Below are entries. Reproduce exactly the lines between the line holding "rVV10 | 0.38 |" and the line holding "r2SCAN+D3(BJ) | 0.44 |", inclusive, and only those.

» **Stored data**:
Segment Open
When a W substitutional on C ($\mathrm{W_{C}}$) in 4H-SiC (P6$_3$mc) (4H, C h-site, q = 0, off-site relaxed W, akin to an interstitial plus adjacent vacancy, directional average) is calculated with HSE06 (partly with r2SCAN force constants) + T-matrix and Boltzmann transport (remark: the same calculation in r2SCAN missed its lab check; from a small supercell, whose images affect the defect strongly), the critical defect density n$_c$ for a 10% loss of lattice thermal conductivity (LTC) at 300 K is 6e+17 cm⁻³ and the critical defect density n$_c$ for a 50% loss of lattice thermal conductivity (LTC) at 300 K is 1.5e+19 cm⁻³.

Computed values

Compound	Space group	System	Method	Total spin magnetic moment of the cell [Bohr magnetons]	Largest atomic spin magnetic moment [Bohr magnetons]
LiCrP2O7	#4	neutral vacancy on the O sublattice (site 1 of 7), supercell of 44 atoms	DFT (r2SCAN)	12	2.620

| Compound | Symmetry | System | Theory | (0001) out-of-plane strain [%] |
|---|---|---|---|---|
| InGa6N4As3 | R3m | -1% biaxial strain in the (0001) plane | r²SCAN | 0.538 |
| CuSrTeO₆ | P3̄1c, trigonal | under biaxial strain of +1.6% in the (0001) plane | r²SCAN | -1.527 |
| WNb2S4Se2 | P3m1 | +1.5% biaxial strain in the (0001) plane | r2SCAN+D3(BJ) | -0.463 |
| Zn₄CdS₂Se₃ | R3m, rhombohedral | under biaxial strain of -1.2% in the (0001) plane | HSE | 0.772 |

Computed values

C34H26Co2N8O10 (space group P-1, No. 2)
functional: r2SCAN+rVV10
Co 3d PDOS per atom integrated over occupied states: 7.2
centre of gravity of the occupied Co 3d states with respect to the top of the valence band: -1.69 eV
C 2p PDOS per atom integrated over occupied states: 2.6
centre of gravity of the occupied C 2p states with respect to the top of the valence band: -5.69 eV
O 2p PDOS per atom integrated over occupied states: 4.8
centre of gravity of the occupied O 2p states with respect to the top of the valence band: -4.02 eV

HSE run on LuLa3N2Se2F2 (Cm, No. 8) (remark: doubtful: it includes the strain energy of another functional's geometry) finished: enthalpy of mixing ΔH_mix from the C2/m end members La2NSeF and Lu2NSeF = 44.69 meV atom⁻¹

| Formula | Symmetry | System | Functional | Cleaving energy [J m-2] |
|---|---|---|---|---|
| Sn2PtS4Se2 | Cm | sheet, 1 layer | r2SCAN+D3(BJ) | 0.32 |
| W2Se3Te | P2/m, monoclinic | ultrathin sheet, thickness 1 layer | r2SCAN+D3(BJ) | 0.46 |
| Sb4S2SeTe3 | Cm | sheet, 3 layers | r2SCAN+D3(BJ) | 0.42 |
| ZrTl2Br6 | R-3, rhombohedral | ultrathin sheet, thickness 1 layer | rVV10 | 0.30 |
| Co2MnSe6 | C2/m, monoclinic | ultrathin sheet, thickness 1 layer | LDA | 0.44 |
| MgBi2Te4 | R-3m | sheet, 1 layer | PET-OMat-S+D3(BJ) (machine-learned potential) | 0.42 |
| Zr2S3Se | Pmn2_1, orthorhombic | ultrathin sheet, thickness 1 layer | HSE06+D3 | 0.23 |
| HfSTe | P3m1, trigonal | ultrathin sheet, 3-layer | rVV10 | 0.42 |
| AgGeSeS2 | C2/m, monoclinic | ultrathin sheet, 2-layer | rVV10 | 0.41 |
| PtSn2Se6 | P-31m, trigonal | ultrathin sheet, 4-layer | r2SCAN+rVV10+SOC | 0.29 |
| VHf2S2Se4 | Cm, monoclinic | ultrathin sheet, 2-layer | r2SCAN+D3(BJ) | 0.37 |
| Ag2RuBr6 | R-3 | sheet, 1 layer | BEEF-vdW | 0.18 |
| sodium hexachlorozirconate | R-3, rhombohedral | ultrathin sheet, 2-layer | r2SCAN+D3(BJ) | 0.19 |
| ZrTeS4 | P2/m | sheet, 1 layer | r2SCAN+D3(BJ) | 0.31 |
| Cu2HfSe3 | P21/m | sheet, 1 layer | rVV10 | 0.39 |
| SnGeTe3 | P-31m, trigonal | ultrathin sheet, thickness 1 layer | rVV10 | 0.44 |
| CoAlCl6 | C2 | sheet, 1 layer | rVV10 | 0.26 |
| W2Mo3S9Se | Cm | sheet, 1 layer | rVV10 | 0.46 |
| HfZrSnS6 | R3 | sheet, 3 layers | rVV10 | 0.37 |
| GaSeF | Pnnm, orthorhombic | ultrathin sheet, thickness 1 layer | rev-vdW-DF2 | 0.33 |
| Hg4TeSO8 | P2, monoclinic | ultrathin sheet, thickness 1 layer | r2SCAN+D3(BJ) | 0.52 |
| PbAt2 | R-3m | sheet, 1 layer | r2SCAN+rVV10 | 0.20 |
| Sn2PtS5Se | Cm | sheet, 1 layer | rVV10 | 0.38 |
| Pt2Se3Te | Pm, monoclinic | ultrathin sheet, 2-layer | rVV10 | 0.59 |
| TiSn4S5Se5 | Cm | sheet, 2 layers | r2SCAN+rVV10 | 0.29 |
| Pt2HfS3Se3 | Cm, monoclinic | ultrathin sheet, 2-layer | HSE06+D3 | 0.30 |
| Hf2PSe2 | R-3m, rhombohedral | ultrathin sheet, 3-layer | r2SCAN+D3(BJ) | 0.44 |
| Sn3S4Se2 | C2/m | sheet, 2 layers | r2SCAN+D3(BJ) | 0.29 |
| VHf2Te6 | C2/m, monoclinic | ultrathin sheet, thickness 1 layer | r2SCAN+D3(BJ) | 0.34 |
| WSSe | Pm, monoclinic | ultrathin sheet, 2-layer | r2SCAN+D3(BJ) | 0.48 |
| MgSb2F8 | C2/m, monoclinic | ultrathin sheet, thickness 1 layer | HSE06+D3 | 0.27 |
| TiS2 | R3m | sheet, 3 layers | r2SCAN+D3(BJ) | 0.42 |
Segment Closed
Segment Open
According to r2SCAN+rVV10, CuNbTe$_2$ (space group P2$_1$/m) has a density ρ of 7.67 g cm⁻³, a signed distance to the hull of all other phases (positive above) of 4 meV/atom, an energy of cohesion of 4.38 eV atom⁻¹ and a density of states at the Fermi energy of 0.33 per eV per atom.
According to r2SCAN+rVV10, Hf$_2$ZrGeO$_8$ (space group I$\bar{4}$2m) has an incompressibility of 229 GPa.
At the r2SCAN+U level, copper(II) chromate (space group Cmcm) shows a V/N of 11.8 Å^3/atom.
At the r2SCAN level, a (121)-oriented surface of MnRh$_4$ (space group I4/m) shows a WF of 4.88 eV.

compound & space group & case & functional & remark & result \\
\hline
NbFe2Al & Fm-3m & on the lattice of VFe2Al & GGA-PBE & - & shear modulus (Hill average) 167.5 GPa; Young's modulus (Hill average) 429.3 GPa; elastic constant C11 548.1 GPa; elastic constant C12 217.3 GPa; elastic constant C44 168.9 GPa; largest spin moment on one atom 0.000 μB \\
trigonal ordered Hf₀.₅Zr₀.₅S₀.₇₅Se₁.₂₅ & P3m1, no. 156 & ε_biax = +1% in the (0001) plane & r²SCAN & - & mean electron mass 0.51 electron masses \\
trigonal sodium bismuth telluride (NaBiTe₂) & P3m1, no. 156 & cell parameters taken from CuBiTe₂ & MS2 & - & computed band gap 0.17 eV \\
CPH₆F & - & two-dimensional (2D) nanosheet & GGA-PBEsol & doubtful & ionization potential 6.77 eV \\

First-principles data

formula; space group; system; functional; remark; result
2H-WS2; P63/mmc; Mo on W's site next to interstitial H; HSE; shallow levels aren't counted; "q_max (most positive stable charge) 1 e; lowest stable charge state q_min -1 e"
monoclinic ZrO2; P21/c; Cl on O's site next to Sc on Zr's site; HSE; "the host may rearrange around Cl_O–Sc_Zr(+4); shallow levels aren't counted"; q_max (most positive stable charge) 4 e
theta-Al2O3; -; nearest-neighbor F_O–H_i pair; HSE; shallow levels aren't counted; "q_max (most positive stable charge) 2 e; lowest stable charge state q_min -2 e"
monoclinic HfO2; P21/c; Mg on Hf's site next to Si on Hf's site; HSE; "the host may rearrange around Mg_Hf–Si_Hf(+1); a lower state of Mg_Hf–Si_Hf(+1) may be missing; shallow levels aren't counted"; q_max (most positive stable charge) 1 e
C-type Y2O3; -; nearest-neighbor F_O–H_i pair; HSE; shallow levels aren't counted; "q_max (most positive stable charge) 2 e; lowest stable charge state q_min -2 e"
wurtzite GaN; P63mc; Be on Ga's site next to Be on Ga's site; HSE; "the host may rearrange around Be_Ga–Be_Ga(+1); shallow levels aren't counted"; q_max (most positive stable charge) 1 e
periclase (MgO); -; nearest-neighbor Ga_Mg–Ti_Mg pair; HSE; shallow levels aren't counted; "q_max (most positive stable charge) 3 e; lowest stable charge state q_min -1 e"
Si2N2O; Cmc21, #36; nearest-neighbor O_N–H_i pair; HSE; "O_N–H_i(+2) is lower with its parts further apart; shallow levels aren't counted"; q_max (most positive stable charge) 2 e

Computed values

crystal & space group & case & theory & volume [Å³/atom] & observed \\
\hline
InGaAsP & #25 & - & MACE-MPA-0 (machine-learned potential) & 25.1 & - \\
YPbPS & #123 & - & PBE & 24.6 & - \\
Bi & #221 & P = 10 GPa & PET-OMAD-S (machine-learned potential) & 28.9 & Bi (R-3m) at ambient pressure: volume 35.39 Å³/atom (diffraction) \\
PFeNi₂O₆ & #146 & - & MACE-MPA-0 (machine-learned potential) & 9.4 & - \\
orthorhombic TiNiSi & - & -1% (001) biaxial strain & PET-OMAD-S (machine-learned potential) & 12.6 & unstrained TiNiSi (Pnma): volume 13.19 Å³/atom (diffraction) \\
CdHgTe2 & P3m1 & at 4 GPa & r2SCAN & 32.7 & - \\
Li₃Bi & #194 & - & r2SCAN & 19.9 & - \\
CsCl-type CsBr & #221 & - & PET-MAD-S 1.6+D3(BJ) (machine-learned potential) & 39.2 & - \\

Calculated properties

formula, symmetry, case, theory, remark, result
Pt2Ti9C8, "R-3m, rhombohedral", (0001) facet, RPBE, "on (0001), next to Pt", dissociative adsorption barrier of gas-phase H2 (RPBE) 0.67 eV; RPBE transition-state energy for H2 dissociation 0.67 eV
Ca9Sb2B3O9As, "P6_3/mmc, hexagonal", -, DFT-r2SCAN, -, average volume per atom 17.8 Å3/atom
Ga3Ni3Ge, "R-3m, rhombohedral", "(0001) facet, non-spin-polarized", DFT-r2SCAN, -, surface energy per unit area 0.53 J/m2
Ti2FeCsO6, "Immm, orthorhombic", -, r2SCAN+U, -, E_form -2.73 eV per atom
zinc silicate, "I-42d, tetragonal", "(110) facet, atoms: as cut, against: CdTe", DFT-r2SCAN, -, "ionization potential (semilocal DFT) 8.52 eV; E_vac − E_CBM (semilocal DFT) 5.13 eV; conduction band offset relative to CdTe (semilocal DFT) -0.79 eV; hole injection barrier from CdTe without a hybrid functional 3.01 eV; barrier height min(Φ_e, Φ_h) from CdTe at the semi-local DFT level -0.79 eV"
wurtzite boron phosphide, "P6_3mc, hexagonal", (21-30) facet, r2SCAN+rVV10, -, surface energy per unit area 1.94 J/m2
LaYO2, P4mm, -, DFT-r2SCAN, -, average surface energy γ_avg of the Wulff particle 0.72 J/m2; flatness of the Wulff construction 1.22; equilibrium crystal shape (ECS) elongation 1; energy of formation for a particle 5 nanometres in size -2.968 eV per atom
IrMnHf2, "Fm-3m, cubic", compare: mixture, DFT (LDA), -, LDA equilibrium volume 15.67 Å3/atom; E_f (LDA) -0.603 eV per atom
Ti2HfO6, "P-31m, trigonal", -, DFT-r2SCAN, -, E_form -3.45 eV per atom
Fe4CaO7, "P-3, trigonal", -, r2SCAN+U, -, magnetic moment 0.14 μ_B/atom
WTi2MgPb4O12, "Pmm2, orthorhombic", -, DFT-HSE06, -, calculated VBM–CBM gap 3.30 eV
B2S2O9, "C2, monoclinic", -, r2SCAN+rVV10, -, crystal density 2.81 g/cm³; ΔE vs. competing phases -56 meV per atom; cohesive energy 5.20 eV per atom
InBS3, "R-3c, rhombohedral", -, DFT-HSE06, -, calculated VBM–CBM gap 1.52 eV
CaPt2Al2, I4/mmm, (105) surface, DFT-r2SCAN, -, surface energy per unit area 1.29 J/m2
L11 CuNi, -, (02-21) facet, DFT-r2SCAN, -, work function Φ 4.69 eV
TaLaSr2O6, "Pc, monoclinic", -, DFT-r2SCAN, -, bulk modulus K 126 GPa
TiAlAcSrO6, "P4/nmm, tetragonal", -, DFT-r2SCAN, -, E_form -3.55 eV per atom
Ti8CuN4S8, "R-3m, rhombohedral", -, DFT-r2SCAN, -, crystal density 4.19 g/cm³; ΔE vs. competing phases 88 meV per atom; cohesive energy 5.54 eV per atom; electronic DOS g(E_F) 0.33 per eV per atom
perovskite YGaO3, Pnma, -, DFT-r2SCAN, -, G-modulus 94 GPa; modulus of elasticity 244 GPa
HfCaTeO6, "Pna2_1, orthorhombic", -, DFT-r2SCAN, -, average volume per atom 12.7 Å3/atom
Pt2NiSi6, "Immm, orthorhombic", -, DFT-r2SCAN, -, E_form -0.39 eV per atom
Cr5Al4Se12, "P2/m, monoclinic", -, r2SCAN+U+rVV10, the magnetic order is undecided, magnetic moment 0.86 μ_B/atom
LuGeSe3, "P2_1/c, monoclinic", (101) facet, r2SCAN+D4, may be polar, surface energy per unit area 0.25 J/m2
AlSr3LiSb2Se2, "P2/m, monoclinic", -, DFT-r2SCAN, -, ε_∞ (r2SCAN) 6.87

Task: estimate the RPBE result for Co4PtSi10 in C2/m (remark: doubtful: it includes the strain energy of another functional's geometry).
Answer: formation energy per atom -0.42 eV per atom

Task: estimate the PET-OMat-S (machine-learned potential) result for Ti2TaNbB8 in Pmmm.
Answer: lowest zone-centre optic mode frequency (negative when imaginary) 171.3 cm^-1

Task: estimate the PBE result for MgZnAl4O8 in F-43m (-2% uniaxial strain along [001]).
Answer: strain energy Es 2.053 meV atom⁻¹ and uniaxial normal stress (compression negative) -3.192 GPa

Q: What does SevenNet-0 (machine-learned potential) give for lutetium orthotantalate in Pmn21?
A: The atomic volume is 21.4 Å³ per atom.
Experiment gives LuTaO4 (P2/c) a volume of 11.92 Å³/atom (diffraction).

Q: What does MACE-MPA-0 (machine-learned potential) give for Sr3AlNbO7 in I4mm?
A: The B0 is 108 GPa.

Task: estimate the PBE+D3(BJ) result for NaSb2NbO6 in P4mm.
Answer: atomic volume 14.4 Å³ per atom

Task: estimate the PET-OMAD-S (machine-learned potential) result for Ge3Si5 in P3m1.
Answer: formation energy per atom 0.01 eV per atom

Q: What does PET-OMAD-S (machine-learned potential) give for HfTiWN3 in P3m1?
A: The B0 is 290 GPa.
Segment Closed
Segment Open
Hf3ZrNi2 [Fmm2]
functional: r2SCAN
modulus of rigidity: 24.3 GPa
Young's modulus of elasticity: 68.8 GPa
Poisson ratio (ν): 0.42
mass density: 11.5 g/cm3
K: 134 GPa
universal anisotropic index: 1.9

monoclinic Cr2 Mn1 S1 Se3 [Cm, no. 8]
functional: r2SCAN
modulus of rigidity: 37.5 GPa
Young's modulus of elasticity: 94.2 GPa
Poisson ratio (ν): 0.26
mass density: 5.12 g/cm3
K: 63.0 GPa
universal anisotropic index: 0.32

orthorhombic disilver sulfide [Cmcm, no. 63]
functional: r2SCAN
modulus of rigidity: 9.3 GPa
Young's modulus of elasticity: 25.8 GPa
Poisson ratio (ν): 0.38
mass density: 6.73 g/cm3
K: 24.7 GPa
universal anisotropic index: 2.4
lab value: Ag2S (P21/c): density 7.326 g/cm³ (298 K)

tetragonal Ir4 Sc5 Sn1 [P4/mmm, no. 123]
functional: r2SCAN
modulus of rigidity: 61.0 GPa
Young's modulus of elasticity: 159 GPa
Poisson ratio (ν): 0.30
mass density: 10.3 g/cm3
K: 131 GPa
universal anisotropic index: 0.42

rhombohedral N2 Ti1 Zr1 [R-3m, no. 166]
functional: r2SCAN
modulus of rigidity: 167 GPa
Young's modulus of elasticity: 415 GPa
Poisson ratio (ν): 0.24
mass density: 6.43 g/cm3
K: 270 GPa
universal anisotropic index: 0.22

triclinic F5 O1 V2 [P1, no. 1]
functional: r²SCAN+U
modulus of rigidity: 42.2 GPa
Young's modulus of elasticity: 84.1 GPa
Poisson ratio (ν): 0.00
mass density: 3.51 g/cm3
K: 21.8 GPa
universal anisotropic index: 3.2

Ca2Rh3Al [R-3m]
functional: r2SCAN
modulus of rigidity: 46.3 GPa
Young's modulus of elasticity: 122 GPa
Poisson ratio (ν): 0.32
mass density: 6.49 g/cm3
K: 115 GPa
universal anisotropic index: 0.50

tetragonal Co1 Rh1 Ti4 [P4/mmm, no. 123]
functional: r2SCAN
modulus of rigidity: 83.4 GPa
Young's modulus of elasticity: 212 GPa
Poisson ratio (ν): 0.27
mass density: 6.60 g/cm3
Segment Closed
» **RESPONSE**:
| Sn2PtS5Se | Cm | sheet, 1 layer | rVV10 | 0.38 |
| Pt2Se3Te | Pm, monoclinic | ultrathin sheet, 2-layer | rVV10 | 0.59 |
| TiSn4S5Se5 | Cm | sheet, 2 layers | r2SCAN+rVV10 | 0.29 |
| Pt2HfS3Se3 | Cm, monoclinic | ultrathin sheet, 2-layer | HSE06+D3 | 0.30 |
| Hf2PSe2 | R-3m, rhombohedral | ultrathin sheet, 3-layer | r2SCAN+D3(BJ) | 0.44 |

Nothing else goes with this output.